WASHINGTON, March 8 (UPI) — A report published Tuesday by World Education Blog found that textbooks continue to under-represent women, which could undermine girls’ education.
Textbooks are used as a core means of teaching in 70 to 95 percent of classroom time, according to the blog’s Global Education Monitoring Report.
“Gender-sensitive books can encourage children to discuss gender stereotypes and help promote equitable behavior,” the report states. “Conversely, discriminatory gender norms and practices conveyed in and through textbooks can lower their engagement in the classroom and limit their expectations in education and in life.”
The study was conducted to investigate the persistence of gender bias in textbooks and to remind officials that until gender bias is addressed, the motivation, participation and achievement in school for girls will continue to be undermined, which may affect their future opportunities.
“Unfortunately, however measured — in lines of text, proportions of named characters, mentions in titles, citations in indexes — girls and women are under-represented in textbooks and curricula,” the study adds.
In China, females only appear frequently in reading materials for very young children. The male-to-female ratio of books designed for 4-year-olds compared to 6-year-olds rose from 48 percent to 61 percent, respectively. Social studies textbooks depicted all scientists and soldiers as men, while all teachers and three-fourths of service personnel were women, according to the study.
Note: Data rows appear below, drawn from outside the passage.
Relaxed structures from a DFT study of the etch step *Al + *OH + HCl(g) + H2O(g) → *Al-Cl + H2O(g) + H2O(g) (HCl turning OH into H2O, with H2O as the proton's relay) on amorphous Al2O3 with 7.2 OH per nm²

They can include metastable forms and reference structures, such as a clean host or a free molecule. Learned potentials proposed many of the starting structures, and made any amorphous part.

A slab (Al36ClH17O62), relaxed in r2SCAN+rVV10 with the first 52 atoms held:
116
Lattice="10.3634 0 0 -0.0736 10.699 0 0 0 27.5" pbc="T T F"
H 0.559 4.656 6
H 9.607 0.713 6.199
H 5.632 10.403 6.731
O 0.467 5.129 6.829
O 9.748 10.666 6.761
H 9.216 6.821 7.071
O 5.081 10.394 7.52
H 5.85 3.325 7.611
H 1.074 0.032 7.696
O 8.667 6.339 7.703
O 9.895 2.857 7.856
O 7.309 9.059 7.923
O 7.394 1.112 8.008
O 5.21 2.731 8.013
O 2.407 3.369 8.13
Al 9.449 4.684 8.081
Al 1.776 5.05 8.104
O 2.843 6.349 8.106
Al 8.641 10.293 8.097
O 1.708 0.529 8.281
Al 1.059 2.227 8.485
Al 5.694 1.061 8.626
O 7.882 4.029 8.639
O 9.609 8.793 8.656
Al 8.473 2.212 8.85
Al 5.698 9.097 8.78
Al 8.071 7.672 8.858
O 3.776 9.044 9.201
Al 3.864 3.176 9.336
O 0.419 4.942 9.326
O 9.387 0.712 9.424
Al 3.141 7.388 9.432
O 4.031 1.361 9.509
O 6.329 7.542 9.528
Al 2.936 10.63 9.5
O 5.972 10.427 9.972
Al 6.879 4.149 10.114
O 0.801 2.328 10.245
O 5.134 4.168 10.174
Al 10.305 8.272 10.16
O 1.593 7.613 10.329
O 9.011 7.104 10.36
O 7.605 2.534 10.503
O 2.728 4.054 10.619
Al 0.226 0.58 10.739
O 4.096 6.629 10.674
Al 0.954 4.024 10.781
O 1.936 10.629 10.955
O 7.274 5.504 11.122
Al 5.875 6.843 11.183
O 9.971 9.604 11.252
Al 4.009 4.947 11.604
Al 5.877 10.115 11.64
Al 8.897 5.943 11.71
O 10.061 4.546 11.962
Al 8.004 1.813 12.091
Al 1.982 7.26 12.082
O 9.737 1.334 12.201
O 6.367 8.449 12.196
O 4.378 10.533 12.499
O 6.874 0.549 12.575
O 2.476 5.644 12.572
O 5.23 5.973 12.622
O 0.255 7.397 12.642
Al 2.546 10.388 12.683
O 4.498 3.576 12.781
Al 10.098 9.102 12.891
O 2.726 8.527 13.064
O 7.616 3.102 13.201
O 2.294 1.422 13.32
O 8.611 5.915 13.521
O 0.872 10.219 13.523
Al 0.386 1.196 13.695
Al 3.482 2.578 13.827
Al 5.998 3.333 13.796
Al 9.686 4.378 13.818
Al 7.062 8.513 13.882
O 8.813 8.597 13.943
Al 5.348 0.233 14.036
Al 2.268 5.35 14.312
Al 5.126 6.149 14.327
O 0.286 2.903 14.362
O 5.054 1.906 14.493
Al 9.949 7.051 14.488
O 0.555 5.529 14.552
H 1.263 3.244 14.66
O 2.582 3.717 14.794
O 6.482 7.15 14.807
O 6.618 10.001 14.794
O 9.373 0.894 14.888
O 6.04 4.72 14.92
O 3.479 6.567 14.889
Al 2.827 8.331 14.942
O 3.898 9.965 14.909
Al 7.636 5.628 15.107
O 0.957 8.087 15.173
O 8.664 4.133 15.352
Al 8.033 10.641 15.695
Al 9.151 2.485 15.782
H 0.687 8.77 15.82
O 8.837 6.736 15.949
H 3.975 10.017 15.878
O 7.654 1.558 16.428
H 8.55 7.585 16.359
O 3.043 8.615 16.715
O 8.463 9.371 16.78
O 10.201 2.418 17.219
O 0.816 10.055 17.168
H 0.896 0.318 17.256
H 7.374 1.699 17.346
H 3.024 7.859 17.303
H 9.279 9.497 17.282
H 1.734 9.713 17.258
H 0.415 3.17 17.379
H 9.329 2.328 18.41
Cl 8.348 2.248 19.389

A slab (Al36ClH17O62), relaxed in r2SCAN+rVV10 with the first 52 atoms held:
116
Lattice="10.3634 0 0 -0.0736 10.699 0 0 0 27.5" pbc="T T F"
H 0.559 4.656 6
H 9.607 0.713 6.199
H 5.632 10.403 6.731
O 0.467 5.129 6.829
O 9.748 10.666 6.761
H 9.216 6.821 7.071
O 5.081 10.394 7.52
H 5.85 3.325 7.611
H 1.074 0.032 7.696
O 8.667 6.339 7.703
O 9.895 2.857 7.856
O 7.309 9.059 7.923
O 7.394 1.112 8.008
O 5.21 2.731 8.013
O 2.407 3.369 8.13
Al 9.449 4.684 8.081
Al 1.776 5.05 8.104
O 2.843 6.349 8.106
Al 8.641 10.293 8.097
O 1.708 0.529 8.281
Al 1.059 2.227 8.485
Al 5.694 1.061 8.626
O 7.882 4.029 8.639
O 9.609 8.793 8.656
Al 8.473 2.212 8.85
Al 5.698 9.097 8.78
Al 8.071 7.672 8.858
O 3.776 9.044 9.201
Al 3.864 3.176 9.336
O 0.419 4.942 9.326
O 9.387 0.712 9.424
Al 3.141 7.388 9.432
O 4.031 1.361 9.509
O 6.329 7.542 9.528
Al 2.936 10.63 9.5
O 5.972 10.427 9.972
Al 6.879 4.149 10.114
O 0.801 2.328 10.245
O 5.134 4.168 10.174
Al 10.305 8.272 10.16
O 1.593 7.613 10.329
O 9.011 7.104 10.36
O 7.605 2.534 10.503
O 2.728 4.054 10.619
Al 0.226 0.58 10.739
O 4.096 6.629 10.674
Al 0.954 4.024 10.781
O 1.936 10.629 10.955
O 7.274 5.504 11.122
Al 5.875 6.843 11.183
O 9.971 9.604 11.252
Al 4.009 4.947 11.604
Al 5.874 10.116 11.641
Al 8.894 5.933 11.71
O 10.071 4.555 11.962
Al 8.002 1.805 12.089
Al 1.991 7.276 12.08
O 9.727 1.315 12.197
O 6.362 8.447 12.19
O 4.376 10.546 12.501
O 6.876 0.542 12.575
O 2.477 5.649 12.568
O 5.233 5.974 12.618
O 0.281 7.431 12.67
Al 2.546 10.393 12.685
O 4.492 3.604 12.811
Al 10.097 9.134 12.9
O 2.749 8.527 13.068
O 7.608 3.074 13.218
O 2.284 1.448 13.295
O 8.628 5.93 13.517
O 0.893 10.234 13.517
Al 0.377 1.217 13.701
Al 3.502 2.546 13.788
Al 6.007 3.332 13.828
Al 9.716 4.373 13.837
Al 7.069 8.512 13.868
O 8.817 8.611 13.948
Al 5.347 0.226 14.049
Al 2.264 5.404 14.301
Al 5.145 6.152 14.321
O 0.177 2.874 14.375
O 5.042 1.905 14.491
Al 9.951 7.058 14.469
O 0.566 5.53 14.558
O 2.581 3.716 14.802
O 6.496 7.152 14.801
O 6.608 9.982 14.783
O 9.42 0.803 14.925
H 1.638 3.347 14.873
O 6.039 4.727 14.928
O 3.502 6.555 14.884
Al 2.849 8.346 14.942
O 3.868 10.005 14.909
Al 7.647 5.645 15.122
O 0.989 8.059 15.179
O 8.648 4.173 15.356
Al 9.123 2.485 15.628
Al 8.013 10.636 15.7
O 8.859 6.77 15.944
H 3.892 10.065 15.882
H 0.846 8.342 16.091
O 7.592 1.595 16.271
H 8.582 7.613 16.371
O 3.025 8.608 16.693
O 8.434 9.39 16.822
H 7.298 1.888 17.166
O 10.036 2.573 17.243
H 3.116 7.875 17.3
H 10.246 1.704 17.658
H 8.834 9.687 17.65
H 9.342 2.915 17.923
O 9.687 0.411 18.815
Cl 7.776 2.783 19.022
H 8.977 1.031 19.119
H 10.207 0.205 19.597

A slab (Al36ClH17O62), relaxed in r2SCAN+rVV10 with the first 52 atoms held:
116
Lattice="10.3634 0 0 -0.0736 10.699 0 0 0 27.5" pbc="T T F"
H 0.559 4.656 6
H 9.607 0.713 6.199
H 5.632 10.403 6.731
O 0.467 5.129 6.829
O 9.748 10.666 6.761
H 9.216 6.821 7.071
O 5.081 10.394 7.52
H 5.85 3.325 7.611
H 1.074 0.032 7.696
O 8.667 6.339 7.703
O 9.895 2.857 7.856
O 7.309 9.059 7.923
O 7.394 1.112 8.008
O 5.21 2.731 8.013
O 2.407 3.369 8.13
Al 9.449 4.684 8.081
Al 1.776 5.05 8.104
O 2.843 6.349 8.106
Al 8.641 10.293 8.097
O 1.708 0.529 8.281
Al 1.059 2.227 8.485
Al 5.694 1.061 8.626
O 7.882 4.029 8.639
O 9.609 8.793 8.656
Al 8.473 2.212 8.85
Al 5.698 9.097 8.78
Al 8.071 7.672 8.858
O 3.776 9.044 9.201
Al 3.864 3.176 9.336
O 0.419 4.942 9.326
O 9.387 0.712 9.424
Al 3.141 7.388 9.432
O 4.031 1.361 9.509
O 6.329 7.542 9.528
Al 2.936 10.63 9.5
O 5.972 10.427 9.972
Al 6.879 4.149 10.114
O 0.801 2.328 10.245
O 5.134 4.168 10.174
Al 10.305 8.272 10.16
O 1.593 7.613 10.329
O 9.011 7.104 10.36
O 7.605 2.534 10.503
O 2.728 4.054 10.619
Al 0.226 0.58 10.739
O 4.096 6.629 10.674
Al 0.954 4.024 10.781
O 1.936 10.629 10.955
O 7.274 5.504 11.122
Al 5.875 6.843 11.183
O 9.971 9.604 11.252
Al 4.009 4.947 11.604
Al 5.908 10.116 11.646
Al 8.886 5.945 11.708
O 10.037 4.537 11.941
Al 8.034 1.815 12.079
Al 1.989 7.263 12.081
O 9.756 1.32 12.21
O 6.385 8.441 12.208
O 4.401 10.538 12.497
O 6.901 0.566 12.57
O 2.466 5.638 12.562
O 5.233 5.97 12.619
O 0.276 7.441 12.667
Al 2.571 10.377 12.68
O 4.52 3.559 12.768
Al 10.095 9.128 12.902
O 2.762 8.519 13.051
O 7.703 3.095 13.237
O 2.316 1.429 13.322
O 8.62 5.982 13.495
O 0.907 10.215 13.513
Al 0.44 1.196 13.677
Al 3.507 2.584 13.834
Al 6.038 3.347 13.765
Al 9.566 4.41 13.8
Al 7.067 8.453 13.902
Al 5.346 0.222 14.047
O 8.815 8.695 14.005
O 0.231 2.909 14.34
Al 2.247 5.346 14.303
Al 5.155 6.12 14.329
Al 9.941 7.013 14.441
O 5.095 1.911 14.503
O 0.529 5.481 14.527
H 1.209 3.274 14.608
O 2.551 3.698 14.788
O 6.622 9.985 14.781
O 9.485 0.856 14.935
O 6.024 4.681 14.905
O 3.495 6.53 14.866
O 6.469 7.142 14.882
Al 2.857 8.302 14.917
O 3.882 9.989 14.898
O 1.005 8.019 15.157
O 8.639 4.151 15.405
Al 7.529 5.616 15.557
Al 8.106 10.563 15.601
Al 9.138 2.487 15.669
O 8.932 6.78 15.949
H 3.898 9.999 15.875
H 0.878 8.237 16.09
O 7.71 1.523 16.367
H 8.687 7.618 16.395
H 6.861 1.877 16.64
O 3.04 8.572 16.68
O 8.565 9.398 16.801
H 0.809 2.855 16.938
O 10.258 2.632 17.153
H 3.306 7.834 17.227
Cl 6.829 5.502 17.707
H 8.347 9.528 17.724
H 9.931 3.351 17.838
H 8.672 4.852 18.349
O 9.459 4.387 18.736
H 9.159 4.071 19.593

A slab (Al36ClH13O60), relaxed in r2SCAN+rVV10 with the first 52 atoms held:
110
Lattice="10.3634 0 0 -0.0736 10.699 0 0 0 27.5" pbc="T T F"
H 0.559 4.656 6
H 9.607 0.713 6.199
H 5.632 10.403 6.731
O 0.467 5.129 6.829
O 9.748 10.666 6.761
H 9.216 6.821 7.071
O 5.081 10.394 7.52
H 5.85 3.325 7.611
H 1.074 0.032 7.696
O 8.667 6.339 7.703
O 9.895 2.857 7.856
O 7.309 9.059 7.923
O 7.394 1.112 8.008
O 5.21 2.731 8.013
O 2.407 3.369 8.13
Al 9.449 4.684 8.081
Al 1.776 5.05 8.104
O 2.843 6.349 8.106
Al 8.641 10.293 8.097
O 1.708 0.529 8.281
Al 1.059 2.227 8.485
Al 5.694 1.061 8.626
O 7.882 4.029 8.639
O 9.609 8.793 8.656
Al 8.473 2.212 8.85
Al 5.698 9.097 8.78
Al 8.071 7.672 8.858
O 3.776 9.044 9.201
Al 3.864 3.176 9.336
O 0.419 4.942 9.326
O 9.387 0.712 9.424
Al 3.141 7.388 9.432
O 4.031 1.361 9.509
O 6.329 7.542 9.528
Al 2.936 10.63 9.5
O 5.972 10.427 9.972
Al 6.879 4.149 10.114
O 0.801 2.328 10.245
O 5.134 4.168 10.174
Al 10.305 8.272 10.16
O 1.593 7.613 10.329
O 9.011 7.104 10.36
O 7.605 2.534 10.503
O 2.728 4.054 10.619
Al 0.226 0.58 10.739
O 4.096 6.629 10.674
Al 0.954 4.024 10.781
O 1.936 10.629 10.955
O 7.274 5.504 11.122
Al 5.875 6.843 11.183
O 9.971 9.604 11.252
Al 4.009 4.947 11.604
Al 5.891 10.118 11.642
Al 8.89 5.933 11.697
O 10.058 4.549 11.951
Al 8.009 1.815 12.088
Al 1.986 7.27 12.086
O 9.741 1.33 12.21
O 6.381 8.449 12.199
O 4.389 10.53 12.494
O 6.898 0.538 12.582
O 2.476 5.651 12.566
O 5.235 5.975 12.622
O 0.266 7.429 12.667
Al 2.551 10.394 12.692
O 4.503 3.572 12.768
Al 10.092 9.128 12.902
O 2.729 8.534 13.069
O 7.606 3.12 13.164
O 2.303 1.428 13.313
O 8.619 5.937 13.501
O 0.874 10.229 13.539
Al 0.399 1.212 13.707
Al 3.486 2.587 13.827
Al 5.999 3.332 13.781
Al 9.697 4.373 13.802
Al 7.071 8.513 13.882
Al 5.331 0.233 14.042
O 8.823 8.627 13.991
O 0.312 2.919 14.338
Al 2.277 5.356 14.31
Al 5.129 6.149 14.326
O 5.06 1.91 14.488
O 0.56 5.522 14.529
Al 9.962 7.041 14.466
H 1.264 3.253 14.66
O 2.618 3.736 14.796
O 6.497 7.146 14.805
O 6.616 10.002 14.803
O 9.391 0.936 14.92
O 6.038 4.716 14.912
O 3.491 6.572 14.877
Al 2.842 8.337 14.944
O 3.872 10.002 14.897
Al 7.637 5.611 15.068
O 0.975 8.048 15.195
O 8.659 4.136 15.304
Al 8.078 0.038 15.653
Al 9.187 2.537 15.853
O 8.864 6.677 15.936
H 3.863 10.09 15.868
H 0.79 8.453 16.052
O 7.572 1.645 16.32
H 8.574 7.462 16.428
O 3.044 8.638 16.683
H 7.067 1.823 17.114
O 10.122 2.509 17.282
H 2.905 7.951 17.332
Cl 8.581 9.47 17.287
H 0.253 3.271 17.578

A slab (Al36ClH13O60), relaxed in r2SCAN+rVV10 with the first 52 atoms held:
110
Lattice="10.3634 0 0 -0.0736 10.699 0 0 0 27.5" pbc="T T F"
H 0.56 4.66 6
H 9.61 0.71 6.2
H 5.63 10.4 6.73
O 0.47 5.13 6.83
O 9.75 10.67 6.76
H 9.22 6.82 7.07
O 5.08 10.39 7.52
H 5.85 3.33 7.61
H 1.07 0.03 7.7
O 8.67 6.34 7.7
O 9.89 2.86 7.86
O 7.31 9.06 7.92
O 7.39 1.11 8.01
O 5.21 2.73 8.01
O 2.41 3.37 8.13
Al 9.45 4.68 8.08
Al 1.78 5.05 8.1
O 2.84 6.35 8.11
Al 8.64 10.29 8.1
O 1.71 0.53 8.28
Al 1.06 2.23 8.48
Al 5.69 1.06 8.63
O 7.88 4.03 8.64
O 9.61 8.79 8.66
Al 8.47 2.21 8.85
Al 5.7 9.1 8.78
Al 8.07 7.67 8.86
O 3.78 9.04 9.2
Al 3.86 3.18 9.34
O 0.42 4.94 9.33
O 9.39 0.71 9.42
Al 3.14 7.39 9.43
O 4.03 1.36 9.51
O 6.33 7.54 9.53
Al 2.94 10.63 9.5
O 5.97 10.43 9.97
Al 6.88 4.15 10.11
O 0.8 2.33 10.24
O 5.13 4.17 10.17
Al -0.053 8.27 10.16
O 1.59 7.61 10.33
O 9.01 7.1 10.36
O 7.6 2.53 10.5
O 2.73 4.05 10.62
Al 0.23 0.58 10.74
O 4.1 6.63 10.67
Al 0.95 4.02 10.78
O 1.94 10.63 10.96
O 7.27 5.5 11.12
Al 5.88 6.84 11.18
O 9.97 9.6 11.25
Al 4.01 4.95 11.6
Al 5.888 10.117 11.64
Al 8.887 5.926 11.699
O 10.055 4.545 11.952
Al 8.014 1.817 12.088
Al 1.992 7.267 12.082
O 9.744 1.326 12.209
O 6.38 8.449 12.191
O 4.391 10.527 12.507
O 6.885 0.552 12.576
O 2.481 5.652 12.569
O 5.236 5.974 12.619
O 0.279 7.432 12.673
Al 2.552 10.402 12.688
O 4.518 3.569 12.767
Al 10.094 9.129 12.895
O 2.735 8.54 13.058
O 7.628 3.121 13.177
O 2.314 1.425 13.329
O 8.619 5.929 13.508
O 0.879 10.227 13.535
Al 0.395 1.208 13.716
Al 3.495 2.592 13.831
Al 6.012 3.335 13.785
Al 9.683 4.365 13.812
Al 7.073 8.509 13.874
Al 5.363 0.235 14.035
O 8.823 8.62 13.962
O 0.313 2.919 14.332
Al 2.275 5.362 14.318
Al 5.139 6.146 14.325
O 5.069 1.906 14.495
O 0.555 5.517 14.533
Al 9.968 7.044 14.458
H 1.253 3.253 14.655
O 2.634 3.746 14.796
O 6.5 7.147 14.803
O 6.627 9.994 14.788
O 9.391 0.931 14.92
O 6.052 4.719 14.915
O 3.501 6.592 14.862
Al 2.849 8.331 14.911
O 3.892 9.945 14.925
Al 7.65 5.631 15.097
O 1.01 8.044 15.192
O 8.661 4.136 15.338
Al 8.049 10.655 15.669
Al 9.168 2.514 15.872
O 8.867 6.745 15.936
H 3.885 10.111 15.884
H 0.887 8.218 16.137
H 8.583 7.588 16.348
O 7.609 1.561 16.376
O 8.491 9.409 16.788
H 7.046 1.752 17.127
Cl 3.009 8.529 17.189
O 10.136 2.459 17.28
H 0.295 3.203 17.576
H 9.002 9.636 17.566

A slab (Al36ClH13O60), relaxed in r2SCAN+rVV10 with the first 52 atoms held:
110
Lattice="10.3634 0 0 -0.0736 10.699 0 0 0 27.5" pbc="T T F"
H 0.559 4.656 6
H 9.607 0.713 6.199
H 5.632 10.403 6.731
O 0.467 5.129 6.829
O 9.748 10.666 6.761
H 9.216 6.821 7.071
O 5.081 10.394 7.52
H 5.85 3.325 7.611
H 1.074 0.032 7.696
O 8.667 6.339 7.703
O 9.895 2.857 7.856
O 7.309 9.059 7.923
O 7.394 1.112 8.008
O 5.21 2.731 8.013
O 2.407 3.369 8.13
Al 9.449 4.684 8.081
Al 1.776 5.05 8.104
O 2.843 6.349 8.106
Al 8.641 10.293 8.097
O 1.708 0.529 8.281
Al 1.059 2.227 8.485
Al 5.694 1.061 8.626
O 7.882 4.029 8.639
O 9.609 8.793 8.656
Al 8.473 2.212 8.85
Al 5.698 9.097 8.78
Al 8.071 7.672 8.858
O 3.776 9.044 9.201
Al 3.864 3.176 9.336
O 0.419 4.942 9.326
O 9.387 0.712 9.424
Al 3.141 7.388 9.432
O 4.031 1.361 9.509
O 6.329 7.542 9.528
Al 2.936 10.63 9.5
O 5.972 10.427 9.972
Al 6.879 4.149 10.114
O 0.801 2.328 10.245
O 5.134 4.168 10.174
Al 10.305 8.272 10.16
O 1.593 7.613 10.329
O 9.011 7.104 10.36
O 7.605 2.534 10.503
O 2.728 4.054 10.619
Al 0.226 0.58 10.739
O 4.096 6.629 10.674
Al 0.954 4.024 10.781
O 1.936 10.629 10.955
O 7.274 5.504 11.122
Al 5.875 6.843 11.183
O 9.971 9.604 11.252
Al 4.009 4.947 11.604
Al 5.887 10.122 11.642
Al 8.892 5.934 11.702
O 10.055 4.545 11.955
Al 8.015 1.816 12.088
Al 1.985 7.266 12.084
O 9.746 1.333 12.21
O 6.37 8.448 12.192
O 4.388 10.534 12.501
O 6.894 0.549 12.575
O 2.475 5.649 12.568
O 5.235 5.97 12.62
O 0.262 7.421 12.662
Al 2.552 10.391 12.688
O 4.51 3.57 12.772
Al 10.091 9.123 12.898
O 2.733 8.53 13.064
O 7.63 3.117 13.185
O 2.303 1.427 13.314
O 8.609 5.925 13.511
O 0.878 10.223 13.531
Al 0.404 1.205 13.705
Al 3.488 2.584 13.826
Al 6.009 3.332 13.784
Al 9.679 4.365 13.81
Al 7.059 8.506 13.873
Al 5.336 0.23 14.048
O 8.81 8.621 13.962
Al 2.262 5.354 14.313
Al 5.127 6.14 14.325
O 0.292 2.909 14.368
O 5.065 1.91 14.496
O 0.545 5.515 14.528
Al 9.954 7.04 14.463
H 1.263 3.254 14.678
O 2.594 3.726 14.781
O 6.486 7.145 14.805
O 6.614 9.992 14.788
O 9.399 0.91 14.913
O 6.045 4.714 14.918
O 3.489 6.562 14.878
Al 2.842 8.331 14.936
O 3.873 9.993 14.906
Al 7.639 5.628 15.096
O 0.977 8.044 15.174
O 8.654 4.135 15.343
Al 8.042 10.649 15.654
Al 9.179 2.509 15.815
O 8.849 6.739 15.94
H 3.87 10.069 15.877
H 0.829 8.367 16.072
O 7.618 1.575 16.342
H 8.567 7.58 16.355
O 3.006 8.616 16.688
O 8.491 9.42 16.791
H 6.994 1.81 17.028
H 3.008 7.883 17.302
Cl 0.028 2.49 17.575
H 8.947 9.669 17.596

“Females represented only about one-fifth of the historical characters in the 12-volume primary Chinese textbooks and appeared dull and lifeless in comparison with the more vibrant males,” the study continues.
In India, more than half of illustrations in English, Hindi, math, science and social studies textbooks depicted only male characters, while 6 percent showed females.
“In the six mathematics books used in primary schools, men dominated activities representing commercial, occupational and marketing situations, with not a single woman depicted as an executive, engineer, shopkeeper or merchant,” according to the study.
In Cameroon, Côte d’Ivoire, Togo and Tunisia, the proportion of female characters to males in math textbooks was 30 percent in each country in the late 2000s. Those textbooks also portrayed men and women in stereotypical fashion.
“Women were portrayed as accommodating, nurturing household workers and girls as passive conformists, while boys and men were engaged in almost all the impressive, noble, exciting and fun things, and almost none of the caregiving roles,” the report said.
In Australia, 57 percent of characters in textbooks were men, despite there being more females than males in the country, according to a previous study.
In Iran, men make up 80 percent of characters in textbooks designed by the country’s Ministry of Education.